Sam Leach and his partner Beccy Massey have served their apprenticeship well. The pair have had a long-standing ambition to open a restaurant in their home town but felt they needed to learn the ropes by working for some of the establishments they most admired in London. Sam was a pastry chef at St John, Beccy worked as a waitress and wine buyer at the Quality Chop house

The brilliant bread they bake themselves and which arrives at the beginning of the meal is a classic St John touch. There are fresh radishes with wild garlic mayo, (the wild garlic “picked on the way to work”), some delicious warm parmesan and anchovy biscuits and properly devilled sticky almonds to kick off with while you work out what else to eat.

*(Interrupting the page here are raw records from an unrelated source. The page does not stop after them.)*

ML-r²SCAN+rVV10 gives orthorhombic PtSi(011) on top of cubic InP(100) an interface dipole of 0.11 eV.

ML-r²SCAN+rVV10 predicts that P4bm Ba2TiSi2O8(100) on Pca21 ZrO2(100) has an interface dipole of -1.60 eV.

ML-r²SCAN+rVV10 predicts that B2 NdHg(100) on top of cubic Xe(111) has an interface dipole of 0.91 eV.

ML-r²SCAN+rVV10 predicts that tetragonal CdAs$_{2}$(110) on top of scheelite-type CaWO$_{4}$(001) has an interface dipole of 0.25 eV.

ML-r²SCAN+rVV10 gives Fd-3m ZrMo2(100) on Ia-3 Dy2O3(110) an interface dipole of 2.06 eV.

ML-r²SCAN+rVV10 gives body-centered cubic Nb(110) on top of trigonal Mg$_{3}$Sb$_{2}$(0001) an interface dipole of 1.92 eV.

ML-r²SCAN+rVV10 predicts that P63/mmc Ta2AlC(0001) on Fm-3m Ar(111) has an interface dipole of 0.41 eV.

ML-r²SCAN+rVV10 gives monoclinic V$_{2}$O$_{5}$(001) on top of tetragonal SrWO$_{4}$(112) an interface dipole of -0.03 eV.

ML-r²SCAN+rVV10 predicts that cubic GaSb(110) on top of cubic ScNiBi(110), coincidence cell 2 has an interface dipole of 0.32 eV.

ML-r²SCAN+rVV10 gives tetragonal Rb$_{2}$HgO$_{2}$(001) on top of cubic TlBr(110) an interface dipole of -2.36 eV.

ML-r²SCAN+rVV10 predicts that hexagonal GaN(11$\bar{2}$0) on top of tetragonal CuGaS$_{2}$(110) has an interface dipole of -0.45 eV.

ML-r²SCAN+rVV10 gives P63/mmc Mg(10-11) on R-3m Ba3Nb2O8(01-12) an interface dipole of 1.93 eV.

ML-r²SCAN+rVV10 gives P21/m MoTe2(001) on F-43m InSb(110) an interface dipole of 0.22 eV.

ML-r²SCAN+rVV10 gives α-GaF$_{3}$(10$\bar{1}$4) on top of rhombohedral InBO$_{3}$(10$\bar{1}$4) an interface dipole of 2.45 eV.

ML-r²SCAN+rVV10 predicts that P42/mnm SnO2(100) on C2/c BiVO4(010) has an interface dipole of 0.59 eV.

ML-r²SCAN+rVV10 predicts that Fm-3m NdSb(100) on Fm-3m Mg2Si(111) has an interface dipole of 0.80 eV.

Estimates, from a fitted model

For each compound: ML-estimated thermal conductivity [W/(m K)]; ML-estimated Debye temperature θ_D [K]; ML-estimated formation enthalpy [eV atom⁻¹]; ML-estimated melting point [K]; ML-estimated mean atomic volume [Å³]
Cs₃Lu₃MgS₉Si = 0.81, 205, -1.87, 1571, 27.2
Al₀.₃Ga₁.₇NiO₄ = 4.53, 569, -2.12, 1964, 10.03
SrAg2SnS4 = 0.63, 196, -0.86, 1168, 23.6
Tb₀.₅₆Eu₃.₄₄Bi₃ = 1.29, 160, -1.12, 1700, 35.1
Ag₅KSe₃ = 0.250, 160, -0.37, 1079, 23.1
SmEuO3 = 3.67, 380, -3.64, 2468, 14.67
BaH4SO6 = 1.08, 292, -1.75, 714, 11.44
Al₃Mo₂O₂₄Sm₉ = 1.68, 431, -3.42, 2004, 13.15
H₂Zn = 5.01, 326, 0.04, 417, 11.14
Tb2MgFe2O7 = 4.23, 498, -2.89, 1902, 11.59
AgO₂S = 0.88, 202, -0.87, 649, 15.12
Cu₃NbS₃.₄₇Se₀.₅₃ = 2.83, 287, -0.69, 1382, 20.4
Ca₃Sb₅Ta = 6.4, 233, -0.76, 1489, 26.7
CsNi2S2 = 3.60, 198, -0.76, 1278, 21.5
BiEu₂La₄LiS₁₀ = 0.89, 257, -2.11, 1642, 23.9
C2/m Sc1.29Yb0.71Si2O7 = 5.2, 585, -3.52, 2149, 11.92
Pt0.05Zr0.95Sb0.95 = 7.0, 305, -0.91, 1951, 23.2
Sc₀.₉₄Al₀.₀₆F₃ = 7.9, 485, -4.22, 1732, 15.77
Cs2Rb2ZrMo2O10 = 0.99, 241, -2.46, 1324, 19.56
Ti₀.₆₁SbZr₀.₃₉Co = 13.2, 399, -0.70, 1749, 17.62
Cs3La2Br9 = 0.50, 136, -2.26, 1007, 37.9
Nd₂O₆RbTa = 1.49, 347, -3.33, 2249, 15.63
Cs₂Hg₉K₆S₁₃ = 0.454, 151, -0.77, 981, 27.9
HfGaPt = 5.3, 280, -0.98, 1872, 17.05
* GeTi4N5 [I4/m]: ML-GGA-PBEsol electrical resistivity at 300 K 33.1 micro-ohm cm
* PrH2 [Cm]: ML-r²SCAN electrical resistivity at 300 K 32.8 micro-ohm cm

{"formula": "amorphous SiO2/HfO2 with a mixed-oxide dipole layer (50% Sc, 50% Te)", "xc": "ML-r2SCAN", "remark": "a learned potential made the glass; this method failed a lab check; the HfO2 is largely crystalline", "ΔVT [V]": -0.478}
{"formula": "amorphous SiO2/HfO2 interface with 3.6×10¹⁴ manganese atoms per cm² added as an oxide layer", "xc": "ML-r2SCAN", "remark": "a learned potential made the glass; this method failed a lab check; the HfO2 is largely crystalline", "ΔVT [V]": -0.412}
{"formula": "amorphous SiO2/HfO2 with a mixed-oxide dipole layer (75% Pm, 25% Sr)", "xc": "ML-r2SCAN", "remark": "a learned potential made the glass; this method failed a lab check; the HfO2 is largely crystalline", "ΔVT [V]": -0.748}
{"formula": "amorphous SiO2/HfO2 with a mixed-oxide dipole layer (75% W, 25% Yb)", "xc": "ML-r2SCAN", "remark": "a learned potential made the glass; this method failed a lab check; the HfO2 is largely crystalline", "ΔVT [V]": -0.144}
{"formula": "amorphous SiO2/HfO2 with a mixed-oxide dipole layer (75% Ba, 25% Te)", "xc": "ML-r2SCAN", "remark": "a learned potential made the glass; this method failed a lab check; the HfO2 is largely crystalline", "ΔVT [V]": -1.191}
{"formula": "amorphous SiO2/HfO2 with a mixed-oxide dipole layer (50% Sn, 50% Yb)", "xc": "ML-r2SCAN", "remark": "a learned potential made the glass; this method failed a lab check; the HfO2 is largely crystalline", "ΔVT [V]": -0.111}
{"formula": "amorphous SiO2/HfO2 with an oxide layer of 50% Tc and 50% Tb", "xc": "ML-r2SCAN", "remark": "a learned potential made the glass; this method failed a lab check; the HfO2 is largely crystalline", "ΔVT [V]": -0.283}
{"formula": "amorphous SiO2/HfO2 with a mixed-oxide dipole layer (50% Sn, 50% Sc)", "xc": "ML-r2SCAN", "remark": "a learned potential made the glass; this method failed a lab check; the HfO2 is largely crystalline", "ΔVT [V]": -0.101}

We resolve that dilemma by ordering practically everything on the menu. The flavours are clean and punchy, A rich slab of brawn comes with pickled red cabbage and a dollop of hot mustard, a pretty dish of lightly cured mackerel with beetroot and a fine dusting of fresh horseradish, asparagus with a rich cider butter and a scattering of toasted hazelnuts

We’ve heard there is a special of hogget (aka mutton) and turnip pie so reserve one via Twitter. It comes in a pie dish made by Becky’s dad (aaaah) with huge chunks of rich gamey meat and a generous St John-style bowl of Cornish early potatoes and greens. Roast pork is sweet, slightly sticky and full of flavour. My friend Elly’s lemon sole impeccably fresh though I was too preoccuped with my pie to pay it much attention.

There are wonderful puddings. A genuinely treacley treacle tart (we snatch the last helping) with Ivy House cream and a teetering wedding cake-like tower of Eton Mess for those who can find room for them. A single scoop of hazelnut or lemon sorbet for those who can’t. (We obviously tried both).

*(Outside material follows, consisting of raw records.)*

Approximate values from a learned model for real and hypothetical materials:

TaW2N5 [P3m1] | ML-G0W0 with spin-orbit coupling | estimated E_gap: 0.32 eV
Be3MgN8Si4 [#19] | ML-GW (G0W0@r²SCAN) | estimated E_gap: 7.00 eV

Machine-learning estimates (not calculations).

We ran ML-DFT-r2SCAN on hexagonal Be5Ti27Mg2N35 [P-6m2] and found that its shear modulus is 182 GPa. When tetragonal In4PdCa5 [P4/mmm] is calculated with ML-DFT-r2SCAN, the shear modulus is 20.7 GPa. When rhombohedral Ru2Ag3V3Ti4 [R-3m] is calculated with ML-DFT-r2SCAN, the shear modulus is 59 GPa. We ran ML-DFT-r2SCAN on rhombohedral ZnSr3Rb6O10 [R3c] and found that its shear modulus is 20.9 GPa. We ran ML-DFT-r2SCAN on Pd3Ag [Pm-3m] and found that its shear modulus is 46.4 GPa. We ran ML-DFT-r2SCAN on tetragonal IrZrLa [P4/nmm] and found that its shear modulus is 19.8 GPa. We ran ML-DFT-r2SCAN on Al9Ni2PdRh12 [P4/mmm] and found that its shear modulus is 103 GPa. We ran ML-r²SCAN+rVV10 on triclinic Pt2Pd3Bi9SnSr4 [P1] and found that its shear modulus is 16.9 GPa. When rhombohedral W5Sc3P8 [R-3m] is calculated with ML-DFT-r2SCAN, the shear modulus is 104 GPa. When monoclinic Sr8Si8GeIr8 [Cm] is calculated with ML-DFT-r2SCAN, the shear modulus is 39.6 GPa. We ran ML-DFT-r2SCAN on In5BiSe [P-3m1] and found that its shear modulus is 10.8 GPa. When orthorhombic Sn2Mn5SO12 [Pnma] is calculated with ML-r²SCAN+U, the shear modulus is 47.2 GPa.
Estimates, from a fitted model

ML-estimated elastic stiffness constant C44 [GPa]
F4PdSr: 28.1
Fm-3m LaSe0.0376Te0.9024: 9.2
Ga2Ho2O7: 89
ScAu2Sn: 50
P6_3/mmc La0.1Pr0.9: 15.9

I believe we had cheese. It all becomes a bit of a blur at that point fuelled by two excellent bottles from the short, imaginative list - a Leon Boesch Alsace pinot blanc and a slightly funky Il Secondo di Pacino Tuscan red which we order as Al Pacino and fall about laughing childishly. Maybe the manzanilla before dinner was a mistake ...

What’s so impressive about the enterprise is that Sam and Beccy did most of the work on the place themselves with the help of their parents. There were pictures of them plastering and tiling all over Twitter - their blog charts the arduous process of converting the building into somewhere habitable. They’ve also got their own small market garden which will inspire Sam’s cooking - the short menu will change regularly depending on what's available

Admittedly I was expecting to love Birch - I know Sam and Beccy from way back so it’s hard to be entirely objective - but it’s even better than I’d anticipated with faultless seasonal cooking and warm friendly service. And although I love some of the places that do them well like Bell’s Diner and Flinty Red it’s refreshing to have a change from small plates.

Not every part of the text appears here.